The point of this project is to study the Raft consensus algorithm (Ongaro and Ousterhout, "In Search of an Understandable Consensus Algorithm", USENIX ATC 2014) by writing it from scratch in C++ and proving it survives randomized faults. The load-bearing correctness claim is a 500-scenario chaos suite that partitions, kills, restarts, and adds [10ms, 500ms] random per-RPC delays to nodes under continuous client load and asserts no committed Put is lost and all alive nodes end with byte-identical state. A property-test layer separately walks random op sequences and asserts the four Raft Figure-2 log invariants hold after every step.
- The five Figure-2 safety invariants of Raft, written out as a
RaftNodestate machine in C++. - Randomized chaos as a correctness check: 500 seeded scenarios across partition, node-loss, mixed, and per-RPC random-delay fault modes (see docs/chaos-methodology.md).
- Property tests on Raft Figure-2 log invariants (Election Safety,
Log Matching, Leader Append-Only, State Machine Safety) evaluated
after every step of a randomized op sequence
(
tests/unit/log_invariants_test.cpp). - Snapshot compaction trade-offs (see docs/snapshot-design.md).
- Dynamic membership changes via joint consensus (Section 6): the
C_old -> C_old,new -> C_newtransition with double-majority quorum (see the "Membership changes" section of ARCHITECTURE.md). - The cost of linearizable reads via heartbeat-majority leader confirmation (see docs/linearizability.md).
- The Figure-2 to file mapping (see docs/raft-spec-mapping.md).
The committed run is in bench/results/chaos_local.json.
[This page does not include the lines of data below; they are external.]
Relaxed structures from a DFT study of interstitial O near the interface of SiO2 on Si3N4

They can include metastable forms and reference structures, such as a clean host or a free molecule. Learned potentials proposed many of the starting structures, and made any amorphous part.

A periodic cell (H11N81O76Si97, charge +2), relaxed in r2SCAN:
265
Lattice="11.3 0 0 0 11.3 0 0.0291 0.0511 25.4063" pbc="T T T"
O 6.314 10.139 0.118
Si 6.884 8.619 0.225
N 1.815 6.481 0.316
Si 3.232 9.741 0.295
O 10.514 10.589 0.345
O 8.988 5.925 0.377
N 10.741 7.872 0.424
Si 9.659 2.249 0.685
O 4.992 5.926 0.789
N 4.198 8.369 0.796
O 11.108 2.949 0.938
N 1.691 9.279 0.865
Si 1.175 2.015 1.053
Si 6.128 4.806 1.077
N 3.796 11.155 1.079
N 8.32 3.092 1.266
Si 3.495 3.834 1.304
Si 5.531 10.913 1.264
Si 10.029 6.622 1.394
N 6.289 1.04 1.602
O 2.576 2.545 1.67
N 5.101 3.515 1.715
N 6.643 7.963 1.814
N 9.294 0.879 1.861
Si 1.548 6.137 1.933
Si 10.643 11.126 1.899
N 11.228 5.511 1.972
Si 7.795 1.594 2.063
N 0.696 0.888 2.227
N 2.744 4.977 2.321
Si 5.045 8.416 2.347
N 7.123 5.282 2.423
Si 1.328 9.192 2.562
Si 5.541 2.161 2.705
Si 8.057 3.893 2.772
N 5.226 10.052 2.787
Si 7.417 6.925 2.925
N 9.172 7.104 2.893
H 10.3 9.053 2.95
N 11.011 9.775 2.884
Si 3.783 11.018 2.866
N 1.498 7.54 3.057
N 7.096 2.551 3.399
Si 11.007 4.608 3.412
H 3.671 6.841 3.419
N 2.41 10.181 3.508
N 4.333 1.262 3.62
N 0.91 3.431 3.726
N 9.521 3.841 3.696
N 4.414 7.48 3.659
Si 0.735 1.708 3.824
Si 2.412 4.246 3.824
H 9.726 1.738 4.06
N 10.516 1.306 4.51
Si 9.69 6.705 4.517
N 11.187 5.977 4.621
N 6.852 7.349 4.569
N 2.424 5.654 4.738
Si 1.356 6.906 4.689
N 1.987 1.153 4.899
N 3.476 3.529 4.965
Si 3.551 1.871 5.069
H 7.477 2.436 5.131
N 8.499 5.527 5.139
Si 5.258 7.205 5.117
Si 1.921 10.729 5.076
Si 9.092 3.982 5.411
N 0.395 10.448 5.742
Si 10.361 0.332 5.84
N 9.296 7.774 5.831
N 8.115 2.677 5.91
Si 7.82 6.819 5.9
Si 3.32 4.966 5.95
N 4.854 5.693 6.025
N 1.856 7.673 6.195
H 5.564 10.729 6.156
H 10.976 4.857 6.319
N 3.049 10.148 6.267
N 8.995 10.697 6.292
N 5.078 8.298 6.502
N 10.273 4.182 6.604
N 4.181 1.541 6.669
Si 3.358 8.509 6.753
Si 9.353 9.083 6.861
Si 4.343 11.123 6.852
N 10.811 0.84 7.409
N 2.31 5.098 7.413
Si 5.805 5.269 7.394
N 7.021 6.544 7.373
Si 0.474 10.667 7.448
Si 7.463 2.48 7.461
N 6.06 3.544 7.539
Si 1.838 6.75 7.71
N 7.742 9.158 7.732
Si 8.042 10.883 7.732
N 6.849 0.836 7.81
Si 6.358 8.136 7.765
N 10.815 9.302 7.935
Si 4.679 2.564 8.039
Si 10.254 3.779 8.223
N 3.171 7.669 8.281
N 1.679 0.259 8.415
N 0.57 3.132 8.411
N 8.88 2.74 8.499
Si 0.516 1.482 8.571
N 4.336 10.803 8.565
Si 1.977 4.005 8.7
N 4.913 5.482 8.846
N 0.602 6.936 8.935
N 3.255 2.954 8.991
Si 5.729 0.393 9.112
N 8.855 11.204 9.249
Si 0.256 8.582 9.253
Si 4.3 6.982 9.36
N 5.637 8.083 9.353
Si 2.822 10.852 9.486
Si 9.255 1.546 9.644
N 5.316 1.938 9.603
N 10.191 4.861 9.554
H 5.362 4.984 9.609
H 9.268 5.129 9.866
N 1.723 9.513 9.898
N 10.961 1.351 10.144
N 1.673 4.811 10.208
Si 0.215 5.735 10.178
N 6.419 10.638 10.236
Si 3.862 2.263 10.477
Si 5.768 9.126 10.653
Si 7.957 11.166 10.694
N 10.784 8.755 10.8
N 3.347 0.593 10.935
N 8.249 1.583 11.026
N 3.741 6.593 10.965
H 8.699 7.106 11.016
Si 2.896 5.073 11.354
Si 0.99 9.314 11.408
N 4.213 9.33 11.46

Cu 7.508 1.479 11.127
Cu -1.304 3.659 11.127
Cu 1.209 3.659 11.126
Cu 3.728 3.66 11.124
Cu 6.247 3.66 11.123
Cu -2.564 5.841 11.134
Cu -0.047 5.841 11.12
Cu 2.469 5.841 11.134
Cu 4.987 5.841 11.124
Cu -3.824 8.024 11.127
Cu -1.306 8.021 11.119
Cu 1.212 8.021 11.12
Cu 3.729 8.024 11.126
O 4.987 1.215 14.109
O -2.418 5.905 14.099
O 2.26 5.867 14.113
C 4.979 0.225 14.682
C -1.558 6.393 14.676
C 1.405 6.368 14.685
W -0.073 7.234 15.809
C -0.092 5.564 16.996
C -1.515 8.079 16.995
C 1.375 8.055 17.004
O -0.104 4.636 17.662
O -2.316 8.547 17.661
O 2.18 8.511 17.674

A slab (C6Cu64O6W), relaxed in r2SCAN+rVV10 with the first 32 atoms held:
77
Lattice="10.07 0 0 -5.035 8.7209 0 0 0 27" pbc="T T F"
Cu 0 1.454 5
Cu 2.518 1.454 5
Cu 5.035 1.454 5
Cu 7.553 1.454 5
Cu -1.259 3.634 5
Cu 1.259 3.634 5
Cu 3.776 3.634 5
Cu 6.294 3.634 5
Cu -2.518 5.814 5
Cu 0 5.814 5
Cu 2.518 5.814 5
Cu 5.035 5.814 5
Cu -3.776 7.994 5
Cu -1.259 7.994 5
Cu 1.259 7.994 5
Cu 3.776 7.994 5
Cu 1.259 0.727 7.056
Cu 3.776 0.727 7.056
Cu 6.294 0.727 7.056
Cu 8.811 0.727 7.056
Cu 0 2.907 7.056
Cu 2.518 2.907 7.056
Cu 5.035 2.907 7.056
Cu 7.553 2.907 7.056
Cu -1.259 5.087 7.056
Cu 1.259 5.087 7.056
Cu 3.776 5.087 7.056
Cu 6.294 5.087 7.056
Cu -2.518 7.267 7.056
Cu 0 7.267 7.056
Cu 2.518 7.267 7.056
Cu 5.035 7.267 7.056
Cu 2.461 0.019 9.119
Cu 5.002 0.023 9.092
Cu 7.539 0.022 9.121
Cu 10.037 0.023 9.097
Cu 1.225 2.21 9.108
Cu 3.736 2.192 9.095
Cu 6.267 2.189 9.1
Cu 8.783 2.208 9.107
Cu -0.033 4.372 9.123
Cu 2.468 4.369 9.113
Cu 4.998 4.394 9.098
Cu 7.534 4.368 9.115
Cu -1.291 6.563 9.091
Cu 1.227 6.561 9.088
Cu 3.748 6.556 9.076
Cu 6.257 6.558 9.073
Cu -0.043 1.459 11.139
Cu 2.468 1.485 11.146
Cu 4.99 1.477 11.133
Cu 3.744 3.645 11.109
Cu 6.232 3.648 11.108
Cu -2.55 5.846 11.095
Cu 2.463 5.845 11.089
Cu -0.04 5.867 11.103
Cu -1.301 8.028 11.126
Cu 1.213 8.03 11.127
Cu 7.519 1.485 11.15
Cu -1.314 3.67 11.219
Cu 1.223 3.667 11.219
Cu 4.984 5.813 11.16
Cu -3.819 8.003 11.166
Cu 3.726 7.999 11.166
C 5.045 7.188 12.581
W -0.065 2.832 13.514
C 1.412 4.244 13.6
C -1.516 4.269 13.576
O 5.004 7.243 13.743
C 1.384 1.422 13.891
C 8.558 1.421 13.895
O 2.218 5.019 13.892
O -2.304 5.069 13.853
O 2.18 0.683 14.26
O 7.773 0.672 14.267
C -0.078 3.086 15.489
O -0.087 3.256 16.621

A slab (C6Cu64O6W), relaxed in r2SCAN+rVV10 with the first 32 atoms held:
77
Lattice="10.07 0 0 -5.035 8.7209 0 0 0 27" pbc="T T F"
Cu 0 1.454 5
Cu 2.518 1.454 5
Cu 5.035 1.454 5
Cu 7.553 1.454 5
Cu -1.259 3.634 5
Cu 1.259 3.634 5
Cu 3.776 3.634 5
Cu 6.294 3.634 5
Cu -2.518 5.814 5
Cu 0 5.814 5
Cu 2.518 5.814 5
Cu 5.035 5.814 5
Cu -3.776 7.994 5
Cu -1.259 7.994 5
Cu 1.259 7.994 5
Cu 3.776 7.994 5
Cu 1.259 0.727 7.056
Cu 3.776 0.727 7.056
Cu 6.294 0.727 7.056
Cu 8.811 0.727 7.056
Cu 0 2.907 7.056
Cu 2.518 2.907 7.056
Cu 5.035 2.907 7.056
Cu 7.553 2.907 7.056
Cu -1.259 5.087 7.056
Cu 1.259 5.087 7.056
Cu 3.776 5.087 7.056
Cu 6.294 5.087 7.056
Cu -2.518 7.267 7.056
Cu 0 7.267 7.056
Cu 2.518 7.267 7.056
Cu 5.035 7.267 7.056
Cu 2.484 0.033 9.077
Cu 5.004 0.019 9.081
Cu 7.516 0.014 9.116
Cu 10.034 0.021 9.078
Cu 1.22 2.209 9.087
Cu 3.743 2.211 9.089
Cu 6.279 2.18 9.118
Cu 8.756 2.185 9.117
Cu -0.037 4.379 9.088
Cu 2.48 4.418 9.136
Cu 5.004 4.376 9.089
Cu 7.515 4.386 9.11
Cu -1.307 6.552 9.116
Cu 1.228 6.562 9.102
Cu 3.738 6.563 9.095
Cu 6.273 6.551 9.114
Cu -0.023 1.499 11.11
Cu 2.469 1.506 11.116
Cu 4.961 1.499 11.108
Cu -1.295 3.625 11.114
Cu 6.234 3.626 11.11
Cu 1.214 3.67 11.125
Cu 3.724 3.672 11.127
Cu -0.042 5.816 11.096
Cu 4.981 5.819 11.095
Cu -3.797 8.046 11.084
Cu -1.335 8.045 11.084
Cu 1.138 8.026 11.128
Cu 3.802 8.024 11.113
Cu -2.566 5.825 11.225
Cu 7.507 1.412 11.273
Cu 2.472 5.907 11.271
C -2.567 5.649 13.051
W 2.485 8.032 13.435
C 0.449 8.04 13.606
C 7.497 1.353 13.686
C 2.509 5.992 13.714
C 4.517 8.062 13.655
O -0.668 8.058 13.898
O -4.443 8.088 13.966
O 7.481 2.431 14.1
O 2.527 4.917 14.13
O -2.563 5.542 14.183
C 2.463 8.043 15.428
O 2.449 8.052 16.572

A slab (C6Cu64O6W), relaxed in r2SCAN+rVV10 with the first 32 atoms held:
77
Lattice="10.07 0 0 -5.035 8.7209 0 0 0 27" pbc="T T F"
Cu 0 1.454 5
Cu 2.518 1.454 5
Cu 5.035 1.454 5
Cu 7.553 1.454 5
Cu -1.259 3.634 5
Cu 1.259 3.634 5
Cu 3.776 3.634 5
Cu 6.294 3.634 5
Cu -2.518 5.814 5
Cu 0 5.814 5
Cu 2.518 5.814 5
Cu 5.035 5.814 5
Cu -3.776 7.994 5
Cu -1.259 7.994 5
Cu 1.259 7.994 5
Cu 3.776 7.994 5
Cu 1.259 0.727 7.056
Cu 3.776 0.727 7.056
Cu 6.294 0.727 7.056
Cu 8.811 0.727 7.056
Cu 0 2.907 7.056
Cu 2.518 2.907 7.056
Cu 5.035 2.907 7.056
Cu 7.553 2.907 7.056
Cu -1.259 5.087 7.056
Cu 1.259 5.087 7.056
Cu 3.776 5.087 7.056
Cu 6.294 5.087 7.056
Cu -2.518 7.267 7.056
Cu 0 7.267 7.056
Cu 2.518 7.267 7.056
Cu 5.035 7.267 7.056
Cu 2.478 0.023 9.12
Cu 5.003 0.017 9.089
Cu 7.527 0.038 9.121
Cu 10.046 0.018 9.11
Cu 1.231 2.192 9.111
Cu 3.728 2.197 9.112
Cu 6.262 2.202 9.079
Cu 8.785 2.196 9.094
Cu -0.045 4.363 9.122
Cu 2.472 4.378 9.101
Cu 5.013 4.374 9.097
Cu 7.519 4.378 9.08
Cu -1.289 6.56 9.089
Cu 1.228 6.559 9.087
Cu 3.738 6.571 9.101
Cu 6.256 6.575 9.113
Cu -0.057 1.486 11.148
Cu 4.994 1.466 11.089
Cu 3.728 3.682 11.108
Cu -2.549 5.845 11.09
Cu -0.032 5.838 11.127
Cu 2.47 5.841 11.137
Cu 4.97 5.833 11.109
Cu -1.28 8.007 11.102
Cu 1.222 8.01 11.127
Cu 2.491 1.483 11.212
Cu 7.486 1.485 11.172
Cu 1.214 3.648 11.155
Cu -1.319 3.676 11.172
Cu 6.229 3.673 11.163
Cu -3.815 8.006 11.215
Cu 3.739 8.024 11.152
C 7.465 2.946 12.583
W 1.143 0.807 13.515
C 3.112 1.355 13.572
C -3.388 7.548 13.581
O 7.46 2.958 13.747
C 9.27 0.262 13.911
O 4.196 1.646 13.851
C 0.638 2.763 13.902
O -3.103 6.463 13.863
O 0.382 3.814 14.28
O 3.198 8.674 14.29
C 1.383 0.681 15.487
O 1.544 0.598 16.618

A slab (C6Cu64O6W), relaxed in rev-vdW-DF2 with the first 32 atoms held:
77
Lattice="10.204 0 0 -5.102 8.8369 0 0 0 27.3591" pbc="T T F"
Cu 0 1.473 5.066
Cu 2.551 1.473 5.066
Cu 5.102 1.473 5.066
Cu 7.653 1.473 5.066
Cu -1.276 3.682 5.066
Cu 1.276 3.682 5.066
Cu 3.826 3.682 5.066
Cu 6.378 3.682 5.066
Cu -2.551 5.891 5.066
Cu 0 5.891 5.066
Cu 2.551 5.891 5.066
Cu 5.102 5.891 5.066
Cu -3.826 8.1 5.066
Cu -1.276 8.1 5.066
Cu 1.276 8.1 5.066
Cu 3.826 8.1 5.066
Cu 1.276 0.737 7.15
Cu 3.826 0.737 7.15
Cu 6.378 0.737 7.15
Cu 8.928 0.737 7.15
Cu 0 2.946 7.15
Cu 2.551 2.946 7.15
Cu 5.102 2.946 7.15
Cu 7.653 2.946 7.15
Cu -1.276 5.155 7.15
Cu 1.276 5.155 7.15
Cu 3.826 5.155 7.15
Cu 6.378 5.155 7.15
Cu -2.551 7.364 7.15
Cu 0 7.364 7.15
Cu 2.552 7.364 7.15
Cu 5.102 7.364 7.15
Cu 5.055 0.016 9.208
Cu 7.618 0.025 9.2
Cu 10.192 0.01 9.243
Cu 1.261 2.215 9.244
Cu 3.773 2.218 9.236
Cu 6.343 2.229 9.198
Cu 8.902 2.224 9.211
Cu -0.039 4.436 9.2
Cu 2.519 4.435 9.209
Cu 5.069 4.437 9.209
Cu 7.619 4.439 9.198
Cu 1.24 6.648 9.204
Cu 3.796 6.647 9.209
Cu -1.313 6.66 9.209
Cu 6.343 6.669 9.236
Cu 2.497 0.031 9.277
Cu 5.088 1.486 11.236
Cu 1.206 3.726 11.24
Cu 3.788 3.729 11.248
Cu 6.347 3.7 11.248
Cu -2.569 5.897 11.237
Cu 5.042 5.901 11.248
Cu 3.754 8.138 11.24
Cu -0.053 1.504 11.276
Cu 7.61 1.5 11.269
Cu -1.32 3.705 11.269
Cu -0.041 5.913 11.26
Cu 2.492 5.926 11.254
Cu -1.307 8.119 11.291
Cu 1.236 8.125 11.26
Cu 2.509 1.5 11.455
Cu -3.87 8.123 11.454
C 2.936 2.13 13.327
C -4.203 7.438 13.326
O 3.445 3.15 13.649
O 5.37 6.489 13.649
W 2.036 0.297 14.133
C -1.272 8.107 14.145
C 0.259 1.316 14.351
O -0.29 7.545 14.37
O -0.716 1.875 14.606
C 2.754 1.334 15.694
C -3.592 7.985 15.691
O 3.148 1.9 16.616
O -3.875 7.353 16.613

A slab (C6Cu64O6W), relaxed in vdW-DF2 with the first 32 atoms held:
77
Lattice="10.6168 0 0 -5.3084 9.1944 0 0 0 28.4661" pbc="T T F"
Cu 0 1.533 5.271
Cu 2.655 1.533 5.271
Cu 5.308 1.533 5.271
Cu 7.963 1.533 5.271
Cu -1.327 3.831 5.271
Cu 1.327 3.831 5.271
Cu 3.981 3.831 5.271
Cu 6.636 3.831 5.271
Cu -2.655 6.13 5.271
Cu 0 6.13 5.271
Cu 2.655 6.13 5.271
Cu 5.308 6.13 5.271
Cu -3.981 8.428 5.271
Cu -1.327 8.428 5.271
Cu 1.327 8.428 5.271
Cu 3.981 8.428 5.271
Cu 1.327 0.766 7.439
Cu 3.981 0.766 7.439
Cu 6.636 0.766 7.439
Cu 9.289 0.766 7.439
Cu 0 3.065 7.439
Cu 2.655 3.065 7.439
Cu 5.308 3.065 7.439
Cu 7.963 3.065 7.439
Cu -1.327 5.363 7.439
Cu 1.327 5.363 7.439
Cu 3.981 5.363 7.439
Cu 6.636 5.363 7.439
Cu -2.655 7.662 7.439
Cu 0 7.662 7.439
Cu 2.655 7.662 7.439
Cu 5.308 7.662 7.439
Cu 2.633 0.014 9.585
Cu 5.287 0.014 9.589
Cu 7.94 0.014 9.587
Cu 10.594 0.014 9.586
Cu 1.304 2.313 9.588
Cu 3.96 2.312 9.587
Cu 6.614 2.312 9.587
Cu 9.267 2.313 9.59
Cu -0.022 4.61 9.588
Cu 2.632 4.611 9.589
Cu 5.286 4.611 9.59
Cu 7.94 4.61 9.587
Cu -1.348 6.909 9.587
Cu 1.305 6.909 9.588
Cu 3.958 6.909 9.588
Cu 6.613 6.908 9.586
Cu -0.021 1.545 11.739
Cu 2.633 1.546 11.737
Cu 5.287 1.548 11.741
Cu 7.94 1.545 11.743
Cu -1.35 3.847 11.742
Cu 1.306 3.845 11.742
Cu 3.958 3.843 11.743
Cu 6.615 3.844 11.742
Cu -2.675 6.144 11.739
Cu -0.022 6.143 11.743
Cu 2.632 6.143 11.744
Cu 5.287 6.144 11.741
Cu -4.002 8.442 11.734
Cu -1.35 8.442 11.737
Cu 1.308 8.442 11.741
Cu 3.96 8.442 11.74
O 0.055 1.643 15.029
O 5.466 6.171 15.042
O -1.149 8.59 15.011
C -2.114 8.572 15.642
C 0.565 0.818 15.654
C 5.939 7.021 15.663
W -3.835 8.54 16.837
C 2.305 0.851 18.036
C -2.938 7.08 18.047
C 5.081 8.506 18.064
O 2.762 1.679 18.694
O -2.445 6.279 18.712
O 4.148 8.487 18.74

A slab (C6Cu64O6W), relaxed in rev-vdW-DF2 with the first 32 atoms held:
77
Lattice="10.204 0 0 -5.102 8.8369 0 0 0 27.3591" pbc="T T F"
Cu 0 1.473 5.066
Cu 2.551 1.473 5.066
Cu 5.102 1.473 5.066
Cu 7.653 1.473 5.066
Cu -1.276 3.682 5.066
Cu 1.276 3.682 5.066
Cu 3.826 3.682 5.066
Cu 6.378 3.682 5.066
Cu -2.551 5.891 5.066
Cu 0 5.891 5.066
Cu 2.551 5.891 5.066
Cu 5.102 5.891 5.066
Cu -3.826 8.1 5.066
Cu -1.276 8.1 5.066
Cu 1.276 8.1 5.066
Cu 3.826 8.1 5.066
Cu 1.276 0.737 7.15
Cu 3.826 0.737 7.15
Cu 6.378 0.737 7.15
Cu 8.928 0.737 7.15
Cu 0 2.946 7.15
Cu 2.551 2.946 7.15
Cu 5.102 2.946 7.15
Cu 7.653 2.946 7.15
Cu -1.276 5.155 7.15
Cu 1.276 5.155 7.15
Cu 3.826 5.155 7.15
Cu 6.378 5.155 7.15
Cu -2.551 7.364 7.15
Cu 0 7.364 7.15
Cu 2.552 7.364 7.15
Cu 5.102 7.364 7.15
Cu 2.512 0.021 9.242
Cu 5.071 0.013 9.206
Cu 7.629 0.036 9.239
Cu 10.182 0.018 9.231
Cu 1.249 2.217 9.232
Cu 3.776 2.222 9.231
Cu 6.349 2.228 9.195
Cu 8.907 2.221 9.217
Cu -0.046 4.42 9.238
Cu 2.508 4.434 9.217
Cu 5.082 4.428 9.215
Cu 7.62 4.43 9.195
Cu -1.303 6.646 9.206
Cu 1.247 6.643 9.206
Cu 3.79 6.656 9.219
Cu 6.34 6.66 9.227
Cu 5.059 1.48 11.226
Cu -2.579 5.917 11.224
Cu -0.047 1.5 11.309
Cu 7.588 1.497 11.318
Cu -1.331 3.722 11.319
Cu 1.235 3.698 11.29
Cu 3.778 3.721 11.257
Cu 6.31 3.717 11.312
Cu -0.03 5.912 11.276
Cu 2.508 5.915 11.285
Cu 5.041 5.906 11.256
Cu -1.296 8.11 11.254
Cu 1.241 8.113 11.275
Cu 3.796 8.128 11.297
Cu 2.522 1.492 11.376
Cu -3.86 8.102 11.363
C 7.572 2.983 12.729
W 1.138 0.767 13.699
C 3.112 1.322 13.819
C -3.437 7.623 13.811
O 7.559 2.988 13.901
C 9.393 0.212 14.077
O 4.19 1.618 14.136
C 0.632 2.728 14.081
O -3.144 6.542 14.12
O 0.379 3.784 14.474
O 3.251 8.738 14.472
C 1.316 0.655 15.684
O 1.431 0.58 16.83

A slab (C6Cu64O6W), relaxed in vdW-DF2 with the first 32 atoms held:
77
Lattice="10.6168 0 0 -5.3084 9.1944 0 0 0 28.4661" pbc="T T F"
Cu 0 1.533 5.271
Cu 2.655 1.533 5.271
Cu 5.308 1.533 5.271
Cu 7.963 1.533 5.271
Cu -1.327 3.831 5.271
Cu 1.327 3.831 5.271
Cu 3.981 3.831 5.271
Cu 6.636 3.831 5.271
Cu -2.655 6.13 5.271
Cu 0 6.13 5.271
Cu 2.655 6.13 5.271
Cu 5.308 6.13 5.271
Cu -3.981 8.428 5.271
Cu -1.327 8.428 5.271
Cu 1.327 8.428 5.271
Cu 3.981 8.428 5.271
Cu 1.327 0.766 7.439
Cu 3.981 0.766 7.439
Cu 6.636 0.766 7.439
Cu 9.289 0.766 7.439
Cu 0 3.065 7.439
Cu 2.655 3.065 7.439
Cu 5.308 3.065 7.439
Cu 7.963 3.065 7.439
Cu -1.327 5.363 7.439
Cu 1.327 5.363 7.439
Cu 3.981 5.363 7.439
Cu 6.636 5.363 7.439
Cu -2.655 7.662 7.439
Cu 0 7.662 7.439
Cu 2.655 7.662 7.439
Cu 5.308 7.662 7.439
Cu 2.617 0.019 9.609
Cu 5.285 0.015 9.563
Cu 7.944 0.01 9.573
Cu 10.604 0.021 9.602
Cu 1.3 2.303 9.608
Cu 3.925 2.297 9.614
Cu 6.601 2.341 9.611
Cu 9.285 2.299 9.593
Cu -0.021 4.614 9.562
Cu 2.631 4.612 9.564
Cu 5.304 4.596 9.61
Cu 7.904 4.598 9.601
Cu -1.35 6.913 9.563
Cu 1.304 6.913 9.575
Cu 3.957 6.917 9.575
Cu 6.607 6.933 9.599
Cu 5.259 1.514 11.69
Cu 7.934 1.52 11.686
Cu 3.913 3.849 11.694
Cu -1.327 3.865 11.664
Cu 1.304 3.876 11.699
Cu -2.656 6.161 11.668
Cu -0.015 6.154 11.727
Cu 2.627 6.153 11.731
Cu 5.258 6.161 11.692
Cu -1.33 8.435 11.698
Cu 1.305 8.44 11.729
Cu 3.961 8.449 11.727
Cu -0.041 1.555 11.836
Cu -4.01 8.436 11.834
Cu 2.583 1.525 11.861
Cu 6.605 3.842 11.9
C 6.633 3.857 13.831
W 0.998 0.632 14.447
C 2.812 1.663 14.587
C -0.065 2.425 14.617
C -3.309 8 14.606
C 4.496 8.797 14.705
O -2.784 6.994 14.845
O 3.793 2.219 14.864
O -0.663 3.388 14.861
O 6.652 3.872 14.972
O 3.526 8.246 15.013
C 1.059 0.663 16.472
O 1.1 0.683 17.629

This was a 500-scenario run with a 540 s wall-clock budget; the
budget cap was hit after 184 scenarios (mix is partition / kill_restart
/ mixed / 10-500 ms random per-RPC delay, with delay scenarios dominating
wall-clock cost). Every attempted scenario passed.
{
"planned_scenarios": 500,
"attempted_scenarios": 184,
"passed": 184,
"failed": 0,
"budget_seconds": 540,
"budget_hit": true,
"elapsed_ms": 540991,
"base_seed": 1
}Wall-clock honesty: 500 scenarios at this fault-kind mix takes roughly
24 minutes locally and would exceed the 10-minute CI ceiling. CI runs
under the 540 s budget; make chaos-full runs the full 500 with no
cap.
Reproduce locally:
make chaos-full # all 500, no cap
make chaos-budget BUDGET=540 # CI behaviorThe single-cluster result is in
bench/results/bench_local.json (N=3,
2000 ops).
The bench drives the in-process cluster with one Put outstanding at a time
and ticks the cluster back-to-back, so the measured per-commit latency is
pure consensus CPU work: serializing N-1 AppendEntries at the leader,
routing them through the in-process injector, running N-1 follower
handlers, and draining N-1 reply callbacks. No gRPC, no network RTT, no
timer floor.
make bench-scaling runs the bench at 3, 5, and 7 nodes and writes one
JSON file per size under bench/results/. As N grows the leader must
fan out a wider replication round per commit, so throughput drops and
latency grows. Measured (3000 ops per size, laptop):
| Nodes | Puts/sec | Latency p50 (ms) | p95 (ms) | p99 (ms) |
|---|---|---|---|---|
| 3 | 956.6 | 1.000 | 1.046 | 2.040 |
| 5 | 608.6 | 1.007 | 2.809 | 2.891 |
| 7 | 422.7 | 2.284 | 4.944 | 5.245 |
Per-N JSON: bench_n3.json,
bench_n5.json,
bench_n7.json.
Throughput falls roughly in proportion to the per-commit fan-out: going 3 -> 7 nodes more than doubles the AppendEntries work per commit and roughly halves throughput. P99 latency grows in step. This matches the Raft expectation that a larger cluster trades write performance for fault tolerance.
make bench-regress re-runs the scaling bench into a temp directory and
diffs it against the committed per-N baselines. It fails the build if
throughput drops or P99 latency rises by more than 30% (tunable with
DRIFT=). CI runs this gate on every push to main.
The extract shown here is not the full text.